Each level, your character gains a number of skill points dependent upon your class plus your Intelligence modifier. You may spend these points to purchase ranks in a skill. Each rank represents a measure of training in that skill and is equivalent to a +1 bonus on all checks with that skill.

You can never have more ranks in a skill than your total number of Hit Dice.

Training Class Skills and Cross-Class Skills

Each class has a number of favored skills, called class skills. It is easier for your character to become more proficient in these skills, as they represent part of his professional training and constant practice. Cross-class skills are any skills which are not a class skill for your character’s current class.

When you spend skill points on a class skill, you gain 1 skill rank for each skill point spent.

When you spend skill points on a cross-class skill, you gain ½ rank per skill point. You may purchase half ranks in skills, but half ranks give no bonus to the check. However, any skill with at least half a rank counts as trained (see Untrained Skill Checks).

If you have levels in more than one class, only the class skills of the class level you are gaining count as class skills for spending skill points.

Skill Checks

When your character uses a skill, it isn’t a guaranteed success. To determine success or failure, you must make a skill check.

To make a skill check, roll:

1d20 + skill modifier (Skill modifier = skill rank + ability modifier + any miscellaneous modifiers)

This roll works just like an attack roll or a saving throw — the higher the roll, the better. Either you’re trying to match or exceed a certain Difficulty Class (DC), or you’re trying to beat another character’s check result. If the result of your skill check is equal to or greater than the difficulty class (or DC) of the task you are attempting to accomplish, you succeed. If it is less than the DC, you fail.
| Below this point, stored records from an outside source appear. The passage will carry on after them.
Read every value below as a machine-learned estimate of what the stated method would give, not as a calculation or measurement. Some random noise has been added.

The ML-predicted HSE06 prediction for the binding energy (neutral pair relative to its separate neutral parts, positive if bound) of monolayer WS2 containing a single Al adatom and an extra Zr atom on the monolayer as nearest neighbours is 2.9 eV.
The ML-predicted HSE06 prediction for the defect-pair binding energy (all species neutral, positive for attraction) of an extra F atom between lattice sites and one B atom in an interstitial position in adjacent positions in the GeO2 (P42/mnm) lattice is about 4.2 eV.
The ML-predicted r2SCAN bulk-to-interface transfer energy (dopant energy at the best interface site minus that in the semiconductor) for the ErSb/Si(110) interface with the As-on-Si substitution (remark: an idealized interface) is -1.8 eV.
For the relaxed film-substrate work of separation for a layer of Au(001) on a substrate of V-ended aluminium diboride-type VB2(0001) with a sheet density of 4.3e14 N atoms per cm² sandwiched between them (remark: this method has passed no lab check, and failed one on pairs that react), the ML-predicted r2SCAN+rVV10 value is about 2.23 J/m2.
Here the binding energy (drop in energy from two distant neutral defects to one neutral pair) for the In vacancy paired with interstitial Cu at nearest-neighbour distance in bixbyite In2O3 is given by ML-predicted HSE06 as 5.63 eV.
With the ML-predicted r2SCAN functional, the segregation energy per atom (most stable interface position minus a position inside the semiconductor) for a single B atom replacing Ge at the interface between YGa6 and Ge(001) (remark: an idealized interface) works out to -0.8 eV.
For lithium niobate-type LiTaO3(11-20) covered first with 13.5 atoms/nm² of F and then with Ni(001) (remark: not checked against measurements), the ML-predicted r2SCAN relaxed separation energy per unit area is 0.7 J/m2.
Our ML-predicted HSE06 estimate of the pair binding energy (neutral charge states, negative if unbound) for the nearest-neighbour pair of a single Na interstitial and one H atom in an interstitial position in germanium is about 0.7 eV.
The predicted binding energy (energy released when two neutral defects form a neutral pair) for one Cr atom in place of a host Si atom adjacent to interstitial H in SiGe, ordered as zinc blende (the real alloy is random), using ML-predicted HSE06, is 2.3 eV.
Based on ML-predicted HSE06, the neutral-pair binding energy (positive when the pair is more stable than its separate neutral parts) for SiGe (F-43m) with Se occupying one Si site sitting right next to the C_Si substitutional defect is estimated at about 0.4 eV.
Our ML-predicted HSE06 estimate of the attachment energy (one extra neutral interstitial joining a neutral cluster, positive if bound) for the defect in germanium made by adding an interstitial C atom to a vacant site bordered by three In in substitutional positions is 3.4 eV.
Going by ML-predicted HSE06, the attachment energy (one extra neutral interstitial joining a neutral cluster, positive if bound) for one F atom in an interstitial position trapped by the Be4V cluster in Si should be about 3.50 eV.
Modelling the S_Si substitutional defect at the boundary between Si(111) and a film of ZrGe (remark: an idealized interface) with ML-predicted r2SCAN, one finds that the segregation energy (best interface site versus semiconductor bulk, negative values favour pile-up) is about -3.2 eV.
The value we adopt for the ML-predicted HSE06 pair binding energy (neutral charge states, negative if unbound) of substitutional F on the Si site immediately neighbouring a single Cr atom replacing Ge in SiGe (F-43m) is 1.7 eV.

Throughout this document, values are a machine-learned model's estimates of what the named functional would produce, not calculations or measurements. Some random noise has been added.

For the dopant segregation energy (best interface site relative to the semiconductor interior, negative if the interface is preferred) for an interface between RuO2 and Si(110) containing the O_i defect (remark: an idealized interface), the ML-predicted r2SCAN value is about -1.6 eV.
Note that the ML-predicted r2SCAN bulk-to-interface segregation energy for a single F interstitial at the buried interface of VGe2-covered Si(111) (remark: an idealized interface) is -2.3 eV.
For Al at a site normally held by Si at the interface that Si(110) forms with HfN (remark: an idealized interface), the ML-predicted r2SCAN dopant segregation energy (positive if the dopant prefers the semiconductor interior to every interface site) is -1.21 eV.
Turning to one P atom in place of a host Si atom at the buried interface of Cu (fcc)-covered Si(110) (remark: an idealized interface), the ML-predicted r2SCAN segregation energy (negative when the best interface site is more stable than a site inside the semiconductor) amounts to about -1.35 eV.
Using ML-predicted r2SCAN, we find that the energy of segregation (dopant at the optimal interface site minus dopant in the semiconductor) for interstitial W at the junction of amorphous AlO1.29N0.14 and Si(001) (remark: an idealized interface; a learned potential made the glass) is about -0.3 eV.
We report the ML-predicted r2SCAN bulk-to-interface transfer energy (dopant energy at the best interface site minus that in the semiconductor) for an extra Sc atom between lattice sites at the interface of Sb on Si(110) (remark: an idealized interface) as about -2.2 eV.
The table lists the ML-predicted r2SCAN segregation energy per dopant atom for Te at a site normally held by Si in the interfacial region of Y/Si(111) (remark: an idealized interface) as about -4.2 eV.
Estimated by a model fitted to DFT

cubic SrN2O6 (100) on top of cubic HgF2 (100) / surrogate r²SCAN+rVV10 / work of separation 0.72 J/m²
cubic Pt (100) on top of hexagonal Hf3Al3C5 (0001) / surrogate r²SCAN+rVV10 / work of separation 5.11 J/m²
I-4 Zr3Te(100) on I-42d ZnSiAs2(100) / surrogate r²SCAN+rVV10 (remark: this method failed a lab check: work of separation) / work of separation 2.54 J/m²
cubic TbHg (110) on top of rhombohedral LaAlO3 (11-20) / surrogate r²SCAN+rVV10 (remark: this method failed a lab check: work of separation) / work of separation 1.94 J/m²
cubic FeNi3 (111) on top of cubic CoSi2 (111) / surrogate r²SCAN+rVV10 / work of separation 4 J/m²
cubic Li2Se (110) on top of cubic Lu2Sn2O7 (110) / surrogate r²SCAN+rVV10 / work of separation 0.75 J/m²
P63/mmc Dy(10-10) on R-3m RbLaO2(10-14) / surrogate r²SCAN+rVV10 (remark: this method failed a lab check: work of separation) / work of separation 0.96 J/m²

Some tasks have varying levels of success and failure depending on how much your check is above or below the required DC.

Opposed Checks

Some skill checks are opposed by the target’s skill. When making an opposed skill check, the attempt is successful if your check result exceeds 10 + the target’s bonus on that skill, as if the target decided to Take 10 on their check (see Checks Without Rolls below).

Skill Ranks

A character’s number of ranks in a skill is based on how many skill points a character has invested in a skill. Many skills can be used even if the character has no ranks in them; doing this is called making an untrained skill check.

Untrained Skill Checks

Any skill may be used without training, but a character with zero ranks in a skill usually cannot succeed on any task with a DC higher than 10.

Ability Modifier

The ability modifier used in a skill check is the modifier for the skill’s key ability (the ability associated with the skill’s use). The key ability of each skill is noted in its description.

Miscellaneous Modifiers

Miscellaneous modifiers include racial bonuses, armor check penalties, and bonuses provided by feats, among others.

Armor Penalty

Certain types of armor impose a penalty to certain skill checks. Affected skills are noted in the skill’s description. (See Armor Check Penalty.)

Trying Again

In general, you can try a skill check again if you fail, and you can keep trying indefinitely. Some skills, however, have consequences for failure that must be taken into account. For most skills, when a character has succeeded once at a given task, additional successes are meaningless.

Checks Without Rolls

A skill check represents an attempt to accomplish some goal, usually while under some sort of time pressure or distraction. Sometimes, though, a character can use a skill under more favorable conditions and eliminate the luck factor.

Taking 10

When your character is not being threatened or distracted, you may choose to take 10. Instead of rolling 1d20 for the skill check, calculate your result as if you had rolled a 10. For many routine tasks, taking 10 makes them automatically successful.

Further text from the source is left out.